During a recent permaculture gathering at the Newforest Institute, which is the site of one of the Friday field trips, attendees enjoyed pizza made from garden-fresh ingredients and cooked in a wood-fired cob oven. During this weekend's Permaculture Convergence, participants can learn how to make a similar cob oven and enjoy meals prepared from organic, local foods.
Charles Yelton photo
SIXTH ANNUAL NORTHEAST PERMACULTURE CONVERGENCE
WHEN: Friday to Sunday
WHERE: Maine Organic Farmers and Gardeners Common Ground Education Center, Unity
HOW MUCH: $75 to $125, sliding scale for full weekend pass including on-site camping; $50 for single day pass; $50 for Friday field trips. Children under 13 attend for free. All meals included with registration
But don’t expect to find people lamenting the less-than-stellar state of the world this weekend in Unity.
That’s where the sixth annual Northeast Permaculture Convergence comes to Maine for the first time and, according to the event organizers, permaculture enthusiasts tend to be action-oriented optimists ready to tackle tough circumstances and emerge better for it.
“Permaculturists are not doom-and-gloom people,” said Lisa Fernandes, who is helping coordinate this year’s convergence. “There are a lot of challenges and a lot of bad news out there, but permaculture asks, 'What can we do now?’ ”
If you’re like me, you’ve heard the word “permaculture” before but don’t have a clear definition in your head. I asked Fernandes to shed some light on the subject.
“A lot of people think about permaculture as a gardening technique, but it’s a whole property-design technique,” said Fernandes, who is also the organizer of Portland Maine Permaculture. “It’s a set of skills for creating sustainability and resilient human settlements. It’s based on ecological patterns and designed for the long term.”
Permaculture is an approach to living in harmony with the Earth – which is equal parts philosophical and practical – and incorporates principles of self-sufficiency and interdependence. It asks us to acknowledge our oneness with the natural world, while taking pragmatic steps to make our lifestyle more harmonious with and less abusive of other living things around us.
This can include everything from landscaping with edible, perennial plants to installing renewable energy systems.
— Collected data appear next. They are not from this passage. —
Relaxed crystal structures

Cu3VO4 (I-42m), relaxed in HSE06+D3:
{"group": "I-42m", "cell": {"a": 4.535, "c": 8.892}, "sites": [["V", "2a", 0, 0, 0], ["Cu", "2b", 0, 0, 0.5], ["Cu", "4d", 0, 0.5, 0.25], ["O", "8i", 0.2192, 0.2192, 0.1113]]}

VSbO5 (C2/c), relaxed in r2SCAN+U+rVV10:
{"group": "C2/c", "cell": {"a": 6.964, "b": 8.632, "c": 7.154, "beta": 113.24}, "sites": [["Sb", "4b", 0, 0.5, 0], ["V", "4e", 0, 0.1658, 0.25], ["O", "8f", 0.2004, 0.0551, 0.4136], ["O", "8f", 0.0869, 0.2877, 0.1142], ["O", "4e", 0, 0.5811, 0.25]]}

VSbO5 (P212121), relaxed in r2SCAN+U+rVV10:
{"group": "P2_12_12_1", "cell": {"a": 11.646, "b": 5.331, "c": 6.775}, "sites": [["Sb", "4a", 0.0569, 0.2543, 0.5946], ["V", "4a", 0.1565, 0.7726, 0.2863], ["O", "4a", 0.0246, 0.9337, 0.7067], ["O", "4a", 0.139, 0.069, 0.3811], ["O", "4a", 0.1042, 0.558, 0.4461], ["O", "4a", 0.2014, 0.2828, 0.7464], ["O", "4a", 0.9153, 0.2482, 0.431]]}

VSbO5 (P21), relaxed in r2SCAN+U+rVV10:
{"group": "P2_1", "cell": {"a": 13.42, "b": 5.255, "c": 13.442, "beta": 119.73}, "sites": [["V", "2a", 0.1531, 0, 0.3142], ["V", "2a", 0.1904, 0.9829, 0.8467], ["V", "2a", 0.3131, 0.4381, 0.6578], ["V", "2a", 0.3429, 0.5284, 0.1908], ["Sb", "2a", 0.0478, 0.4752, 0.1081], ["Sb", "2a", 0.1074, 0.9637, 0.5506], ["Sb", "2a", 0.3937, 0.4949, 0.9502], ["Sb", "2a", 0.4481, 0.0182, 0.3929], ["O", "2a", 0.0083, 0.6577, 0.9707], ["O", "2a", 0.0282, 0.278, 0.4854], ["O", "2a", 0.0881, 0.2817, 0.2515], ["O", "2a", 0.099, 0.0431, 0.8986], ["O", "2a", 0.1082, 0.8931, 0.4059], ["O", "2a", 0.1183, 0.7769, 0.2117], ["O", "2a", 0.1258, 0.0481, 0.704], ["O", "2a", 0.205, 0.422, 0.1324], ["O", "2a", 0.2089, 0.6608, 0.6192], ["O", "2a", 0.2418, 0.677, 0.8691], ["O", "2a", 0.2535, 0.1478, 0.6028], ["O", "2a", 0.2975, 0.062, 0.385], ["O", "2a", 0.3009, 0.1829, 0.9219], ["O", "2a", 0.3624, 0.8306, 0.2448], ["O", "2a", 0.3857, 0.5395, 0.0915], ["O", "2a", 0.389, 0.4187, 0.8038], ["O", "2a", 0.4044, 0.495, 0.608], ["O", "2a", 0.4257, 0.3225, 0.2969], ["O", "2a", 0.4654, 0.8144, 0.9601], ["O", "2a", 0.4713, 0.6936, 0.4648]]}

SnV2O7 (Pa-3), relaxed in r2SCAN+U+rVV10:
{"group": "Pa-3", "cell": {"a": 8.733}, "sites": [["Sn", "4a", 0, 0, 0], ["V", "8c", 0.3832, 0.3832, 0.3832], ["O", "4b", 0.5, 0.5, 0.5], ["O", "24d", 0.4385, 0.1995, 0.399]]}

VSbO5 (P41212), relaxed in r2SCAN+U+rVV10:
{"group": "P4_12_12", "cell": {"a": 9.245, "c": 5.031}, "sites": [["Sb", "4a", 0.0974, 0.0974, 0], ["V", "4a", 0.7165, 0.7165, 0], ["O", "4a", 0.4445, 0.4445, 0], ["O", "8b", 0.1681, 0.2504, 0.7569], ["O", "8b", 0.9619, 0.2387, 0.1664]]}

VSbO5 (P212121), relaxed in r2SCAN+U+rVV10:
{"group": "P2_12_12_1", "cell": {"a": 9.476, "b": 8.884, "c": 5.003}, "sites": [["Sb", "4a", 0.3467, 0.098, 0.1307], ["V", "4a", 0.5323, 0.2803, 0.6453], ["O", "4a", 0.2201, 0.0737, 0.8298], ["O", "4a", 0.4359, 0.2659, 0.934], ["O", "4a", 0.4818, 0.1461, 0.422], ["O", "4a", 0.209, 0.2413, 0.2912], ["O", "4a", 0.491, -0.0406, 0.9708]]}

VSbO5 (Pnma), relaxed in r2SCAN+U+rVV10:
{"group": "Pnma", "cell": {"a": 7.309, "b": 6.763, "c": 7.684}, "sites": [["Sb", "4c", 0.1205, 0.25, 0.2558], ["V", "4c", 0.8741, 0.25, 0.8631], ["O", "4c", 0.6869, 0.25, -0.0064], ["O", "4c", 0.0547, 0.25, 1.0025], ["O", "8d", 0.8775, 0.0429, 0.736], ["O", "4c", 0.3689, 0.25, 0.1729]]}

“It’s really about creating landscapes that take care of us more than we take care of them,” Fernandes said. “Any piece of property can benefit from permaculture. A porch on Munjoy Hill or 30 acres in Buxton and everything in between.”
The event sets up shop at the Maine Organic Farmers and Gardeners’ Common Ground Education Center and is expected to attract close to 250 people. Expect a crowd that’s an equal mix between seasoned permaculture practitioners and people just learning the ropes.
Because food is central to permaculture, it’s no surprise that Local Sprouts Cooperative Cafe has been tapped to provide all the conference meals. These eats will include lots of organic and locally sourced ingredients, and plenty of vegan and vegetarian options.
People who plan to participate in one of Friday’s three optional field trips will start arriving Thursday night. The first excursion goes to the Newforest Institute in Brooks and Teltane Farm in Monroe. The second trip heads to Humustacia Permaculture Gardens in Whitefield and Avena Botanicals in Rockport.
The final outing journeys to Four Season Farm and the Good Life Center (the former estate of Helen and Scott Nearing), both in Harborside.
The schedule for Saturday and Sunday is packed with more than 40 workshop sessions. In addition, there is a full slate of kids’ activities, and all children under 13 get in free.
Some of the highlights from the adult events include a talk by David Yarrow on how to use charcoal to boost soil fertility; a workshop by Jim Merkel on foraging for edible plants; a talk by Sarah Tracey on how to create edible forest gardens for schools; a hands-on session with Stuart Silverstein and Noah Wentworth on how to build a wood-fired cob oven; a workshop with Ryan Wilson about ecological farm design; a session with Mark Krawczyk on how to minimize irrigation on large farms; and a talk by Jonathan Maxson about the vegan approach to permaculture.